Tonight, 9 p.m., ABC

The kinkiest of the three “Dynasty” ripoffs, “Revenge” pits another young woman against a middle-aged woman — but this time, it’s over a dead man. Emily Thorne (Emily Van Camp, left) has come to the Hamptons to get even with the Grayson family, headed by Victoria (Madeleine Stowe, right), a waxen-faced socialite whom Emily despises for causing her father to go to prison and die. Although the show is called “Revenge,” the story is one drawn-out catfight — without claws. Victoria and her frozen forehead are still standing, even after she was supposed to die in a plane crash. Emily tries to be like Alexis but is missing her crisp imperiousness and she’s no match for the obviously twisted Victoria. With viewers disappearing as “Revenge” drags on, perhaps the creators could have called this one “Grudge.”

NASHVILLE

Wednesday, 10 p.m., ABC

Callie Khouri once won an Oscar for her “Thelma & Louise” screenplay. In that iconic film, two vivacious women who were actually friends and did not fight over the stud — Brad Pitt — when he showed up like tumbleweed on their cross-country trip. Louise never interfered with Thelma’s one-night stand with the thief.

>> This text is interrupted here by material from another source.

Plain r²SCAN then relaxed its atoms once more. Each site is a random Ta atom of a cell. The film only relaxes about the defect, and isn't melted or annealed with it, so an impurity that was there during growth may be bonded otherwise. Our plane-wave PAW DFT code relaxed each charge at fixed volume and spin, first in r²SCAN (500 eV) from distorted starts and from the neighbouring charges' structures, and then in HSE06 (450 eV) from the best of those, at Γ. Spin–orbit coupling and zero-point motion are left out. Charged cells have Kumagai and Oba's correction, and vertical levels that of Gake et al., both in our own code, with the film's dielectric constants from perturbation theory in r²SCAN, at Γ in one to three of its cells.", "known_error": "In our tests, mostly on vacancies, H and main-group guests in oxides and nitrides, a site's thermodynamic level in HSE06 moved by 0.05 eV in VASP at the same structures (root mean square), by 0.2 in a cell four times as large, and by 0.2 with 60% more starts, which moved a mean of six sites by 0.1. Most hardly moved, and a few by 1 eV or more. Those starts moved HSE06's vertical levels by 0.4 eV, and formation energies in both HSE06 and r²SCAN by 0.2, apart from two sites in Si₃N₄. Where we compared them, HSE06's gaps of such cells lay from about 1.5 eV under measured ones (SiO₂ and AlN) to about 1 over (Nb₂O₅), so whether a level near an edge is in a real film's gap isn't settled.", "check_against_measurements": "In HSE06, eleven vertical levels in amorphous oxides were 0.9 eV from measured absorption, photoemission and detrapping energies (root mean square), which misses our bar of 0.6, though an absorption also has the attraction that these leave out. The error in a change was 1.2 eV, against 2.1 for predicting none. HSE06's thermodynamic levels in two silicate glasses failed against redox potentials in melts: under 80% of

On “Nashville,” Khouri has learned the lesson that women on ABC shows must be rivals and ready for a catfight at the drop of a hat, or in the case of this country-music soap, a chord change. Our women are down-home aging star, Rayna Jaymes (Connie Britton, above right) — the Krystle of the piece — and her rival for the spotlight, petulant rising star Juliette Barnes (Hayden Panettiere, above left), a white-trash version of Alexis. The man they are fighting over is no Blake Carrington, but weather-beaten lead guitarist Deacon Claybourne (Charles Esten, inset). Rayna’s former lover — and possibly the father of one of her children — Deacon is the kind of low-key lover a woman finds so unforgettable that she’d be willing to finance his many trips to rehab. Juliette, trapped in a musical demographic that makes her tons of money with teenyboppers but earns her zilch musical credibility, resented Rayna’s rapport with Deacon from the time she saw them do a duet at The Bluebird Café. Before you could say “Y’all about Eve,” Khouri played up that resentment with several blistering encounters, but no catfights — yet. These country divas are not evenly matched. Juliette is about half the size of Rayna so it’s no contest in the strength department. Again, just like “Dynasty,” the backdrop of the country music scene and its winners and losers never overshadows the show’s central romantic triangle.